Three numeric variables were selected: **lifeexpectancy**, **employrate**,**internetuserate**. First a *subset *of the dataset was created, since we were interested primarily in the countries with *lifeexpectancy *less than equal to 70. All the exploratory analysis were done on this subset.

Since the variables selected are continuous, each variable was binned (grouped) into a few bins (e.g., *employrate *and *lifexpectancy *variables were binned into 4 equal-depth groups whereas the *internetuserate *variable was binned into 3 equal-width groups). For each of the variables, the frequency tables were computed and the *missing *values were coded out. We tried to understand how the *lifexpectancy *varied across the countries in different groups of *employrate *and *internetuserate*.
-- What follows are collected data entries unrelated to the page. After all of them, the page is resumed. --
DFT results

r2SCAN+rVV10 gives Fm-3m NdTe(100) on F-43m CdSe(110) a shortest nearest-neighbor distance across the interface of 2.94 Å and an interface dipole (ID) of -1.19 eV.
r2SCAN+rVV10 with HSE06 band edges predicts that ScAl3N4 (010) [Cm] [wurtzite (11-20)]/HfO2 (210) [Pca2_1] has a VBO (ScAl3N4 − HfO2) of 1.60 eV and a CBO (ScAl3N4 − HfO2) of 0.60 eV.
r2SCAN+rVV10 predicts that the Au (111) [Fm-3m]/Ba2MgWO6 (111) [Fm-3m] interface has a shortest nearest-neighbor distance across the interface of 2.75 Å and an interface dipole (ID) of 1.84 eV.
r2SCAN+rVV10 predicts that AgMg (110) bonded to ZrN (001) has a work of separation (WoS) of 1.59 J m⁻², a work of adhesion (capped at twice the metal surface energy) of 1.59 J m⁻², a θ_c of 63 deg and an interfacial separation of 2.69 Å.
dielectric-dependent PBE0 predicts that amorphous Ge0.7Y0.3O1.85/GaN (remark: a learned potential made the glass) has a theoretical insulator bandgap E_g of 6.070 eV.
r2SCAN+rVV10 predicts that the Hf3Ge (100) [P4_2/n]/Rh2O3 (100) [Pbcn] interface has a shortest nearest-neighbor distance across the interface of 1.95 Å and an interface dipole (ID) of -1.02 eV.
r2SCAN with HSE06 band edges predicts that a VNi3 contact on Ge (100) (remark: this method failed its lab check) has an n-type Schottky barrier of 0.56 eV and a p-type Schottky barrier of 0.09 eV.
r2SCAN with hybrid band edges gives amorphous Tm0.8Al0.2O1.09N0.27/GaN (remark: a learned potential made the glass; this method failed a lab check: barrier for electrons; 4f levels left out) an electron injection barrier of 1.401 eV.
r2SCAN+rVV10 gives Re (0001) bonded to Ta2O5 (100) (remark: this method failed a lab check: a work of adhesion's change between two substrates) a work of separation (WoS) of 1.25 J m⁻², a work of adhesion (capped at twice the metal surface energy) of 1.25 J m⁻² and a θ_c of 128 deg.
r2SCAN with HSE06 band edges gives a PtSn2 contact on Si (100) (remark: this method failed its lab check) an n-type Schottky barrier of 0.64 eV and a p-type Schottky barrier of 0.47 eV.
r2SCAN gives N on the shared Ge/Si sublattice at the interface of NiSi0.5Ge0.5(010) with Si0.5Ge0.5(001) (1.62×10¹⁴ per cm²) (remark: another sort of site lies lower; a lone dopant may differ; an idealized interface; this method failed its lab check) a ΔE(X_Si, interface) vs. main interface site of 0.04 eV, an energy with respect to the main interfacial site when replacing silicon in the first atomic layer of NiSi0.5Ge0.5 of 0.09 eV, an energy difference ΔE (Ge site in the 2nd NiSi0.5Ge0.5 atomic plane minus main interfacial site) of 0.79 eV, an energy at the Ni site in bulk NiSi0.5Ge0.5 relative to the main interface site of 0.31 eV and an energy at the Ge site in bulk NiSi0.5Ge0.5 relative to the main interface site of 2.57 eV.
r2SCAN+rVV10 gives the PbSe (111) [Fm-3m]/ZnSb (001) [Pbca] interface a work of interfacial separation of 0.27 J m⁻², a shortest nearest-neighbor distance across the interface of 3.18 Å and an interface dipole (ID) of -0.14 eV.
r2SCAN gives Nb3Te on Si(001) an interfacial energy of 0.60 J m⁻².
r2SCAN+rVV10 with HSE06 band edges gives As2Te3 (001) [C2/m] covered by TiN (100) [Fm-3m] (remark: this method failed a lab check: a barrier's change between two metals on one substrate) an n-type Schottky barrier of 0.41 eV and a p-type Schottky barrier of 0.25 eV.
r2SCAN+rVV10 predicts that 4H SiC(11-20) on Cmcm MgTi2O5(110) has a work of interfacial separation of 2.21 J m⁻², a shortest nearest-neighbor distance across the interface of 1.70 Å and an interface dipole (ID) of 1.56 eV.
r2SCAN gives a crystalline W3Cr/amorphous HfO2 gate stack, with 7 O/nm² at the interface (remark: a learned potential made the glass) a work function of the separated electrode of 5.588 eV and an unrelaxed W_sep of 2.577 J m⁻².
HSE06 with spin–orbit coupling gives CdS/Hg0.125Mg0.875S0.375Se0.625 on a (001) InP substrate a CBO (Hg0.125Mg0.875S0.375Se0.625 − CdS) of 0.655 eV, a VBO (CdS − Hg0.125Mg0.875S0.375Se0.625) of 0.057 eV, a theoretical E_g(CdS) of 2.092 eV and a theoretical E_g(Hg0.125Mg0.875S0.375Se0.625) of 2.803 eV.
r2SCAN+rVV10 gives the Mg3P2 (100) [Ia-3]/AgGaSe2 (101) [I-42d] interface a work of interfacial separation of 0.92 J m⁻², a shortest nearest-neighbor distance across the interface of 2.24 Å and an interface dipole (ID) of -0.48 eV.
r2SCAN predicts that a HfSn contact on AlAs (001) has an interfacial energy of 0.59 J m⁻².
HSE06 with spin–orbit coupling predicts that HgxMg1−xTe (x = 0.5625)/MgTe on a (110) CdTe substrate has a CBO (MgTe − Hg0.5625Mg0.4375Te) of 1.257 eV, a VBO (Hg0.5625Mg0.4375Te − MgTe) of 0.672 eV, a theoretical E_g(Hg0.5625Mg0.4375Te) of 0.961 eV and a theoretical E_g(MgTe) of 2.891 eV.
r2SCAN+rVV10 with HSE06 band edges gives R-3m KLaTe2(0001) on R3m InSe(0001) a VBO (KLaTe2 − InSe) of 1.55 eV and a CBO (KLaTe2 − InSe) of 2.39 eV.
r2SCAN+rVV10 gives the LaCu2 (0001) [P6/mmm]/VIr3 (110) [Pm-3m] interface a work of interfacial separation of 4.65 J m⁻², a shortest nearest-neighbor distance across the interface of 2.49 Å and a ΔΦ (LaCu2 relative to VIr3) of -0.39 eV.
r2SCAN+rVV10 with HSE06 band edges predicts that Pm-3m PdCu3(111) on R-3c Cr2O3(0001) (remark: this method failed a lab check: a barrier's change between two metals on one substrate) has an n-type Schottky barrier of 1.94 eV and a p-type Schottky barrier of 2.61 eV.
r2SCAN+rVV10 predicts that the InP (110) [F-43m]/IrF3 (10-14) [R-3c] interface has a work of interfacial separation of 2.09 J m⁻², a shortest nearest-neighbor distance across the interface of 2.20 Å and an interface dipole (ID) of -1.95 eV.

The *frequency distributions* of the managed (grouped) variables are shown below. As can be seen, number of countries with (low) *employrate *less than 56 is 19, whereas number of countries with (high) *employrate *greater than 70 is around 18. Also, it shows that there were 3 countries with NAN values for employ rate in the subset.
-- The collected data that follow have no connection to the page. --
First-principles data

| compound | case | functional | remark | result |
|---|---|---|---|---|
| the Σ3 (77-8)/(-1-14)[1-10] asymmetric tilt grain boundary in bcc Ta | - | PBEsol + spin-orbit coupling + Landauer transport | the same calculation in r2SCAN missed its lab check | RA 0.445 fΩ m²; average probability that an electron coming from the (778̄) grain is reflected 43.6 %; average probability that an electron coming from the (1̄1̄4) grain is reflected 44.7 %; ballistic Landauer conductance per unit area 0.9914 ×10¹⁵ S/m² |
| amorphous SiO₂ surface with 4.1 OH groups per square nanometer | reaction O-H* + SiMe(OMe)3 → O-SiMe(OMe)2* + MeOH (first ligand exchange), 1.45 nm² surface cell | transition-state theory on HSE06-D3(BJ)//r2SCAN+rVV10 | r2SCAN+rVV10 missed its lab check on barriers; one patch of a glass that a learned potential made | log10 k for the surface reaction of the adsorbed reactant (k in s⁻¹, 100 °C) -5.3; log10 k for the surface reaction of the adsorbed reactant (k in s⁻¹, 200 °C) -1.7; log10 k for the surface reaction of the adsorbed reactant (k in s⁻¹, 300 °C) 0.7; log10 k for the surface reaction of the adsorbed reactant (k in s⁻¹, 400 °C) 2.4 |
| vacancy of oxygen at the 180-degree domain wall on (100) in polar orthorhombic (Pca21) HfO₂ | tetragonal order retained and polar layers in registry across the DW, defect charge +2, site (0.25, 0.25, 0.25) of the nonpolar reference cell, O site coordination 4, 1 defect/51 Å² of DW, DW propagation by intra-tetrahedral O displacement | PBEsol on r2SCAN+rVV10 geometries | not checked against measurements; depends on the cell's width | Eb of the pristine domain wall (same wall area) 0.321 eV |
| yttrium-doped ZrO₂ in the polar Pca2_1 phase, Y on 6.25% of cation sites with compensating V_O on 1.56% of O sites | ε = 0% (biaxial), (001) film, Zr₃₀Y₂O₆₃ SQS supercell, uniform P reversal, spacer and polar layers trading places | r²SCAN | the same calculation in r2SCAN+rVV10 missed its lab check; real films switch at far lower fields | intrinsic coercive field for forward switching, from the steepest slope of the energy path 7.3 MV/cm; ideal coercive field from the steepest point of the switching energy profile, backward 5.0 MV/cm |
| substitutional Cl on the Al site at the RuAl(110)/Ti(0001) coincidence interface | solute replaces Al, solute–interface distance 0.6 Å, concentration 1 atom per 1.26 nm², surface meshes matched 10:18, azimuthal rotation 5.3°, epitaxial strains in Ti of -2.2% and -4.2% | r²SCAN | not checked against measurements; an idealized interface, with no sites tried inside the Ti | ΔE_seg from a substitutional site in bulk RuAl (negative = attractive) -1.18 eV |
| one Bi atom on free-standing monolayer 1T-SnS2 with one S vacancy in the upper face | where it lands from below | r2SCAN+rVV10 | - | electrons lost by Bi according to Bader charge analysis 1.19 e; Bi magnetic moment (Hirshfeld) 0.04 μ_B; net magnetic moment (spin) 1 μ_B; shortest bismuth–sulfur distance 2.50 Å |
| wet-etch step in which HF(aq) cleaves the Ga-O bond of Ga(OH)₂(H₂O)-OIn(OH)₂(H₂O) (a cluster standing in for IGZO, ITO or another oxide of In, Ga, Zn or Sn) | 3 additional explicit water molecules, 1 M etchant, pathway in which the metal first binds the incoming group | r2SCAN-D4/SMD//B3LYP-D4 | this method missed its lab check; the change with temperature is unreliable; the metal has fewer neighbors than in many solids, so may react far more easily than its film; the metal may hold too few waters; ωB97M-V's barriers on metals are below measured ones; forms with a further bridge, which can be much lower, were left out | log10 k (Eyring, per bond, k in s⁻¹, 80 °C, 1 M etchant) 8.5 |
| polar orthorhombic (Pca21) ZrO2 with Si on 6.25% of the cation sites | (111) film at +1% biaxial strain, one quasi-random Zr30Si2O64 cell, uniform polarization reversal through the tetragonal structure | r2SCAN+rVV10 | the polar phase is strongly distorted | V‡ per cation site 33.72 Å3; theoretical bandgap energy (at the transition state) 4.47 eV |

The below heatmap of the crostab shows that there are relatively high number of countries with low *intermetuserate *but high *employrate*!

The scatter plot of the variables employrate vs. internetuserate above shows that for the countries with lifeexpectancy > 60 we have higher internetuserate in general. The box plots below show that the lifeexpectancy is highest on average for the countries with second lowest employrate but for those with the highest interntuserate.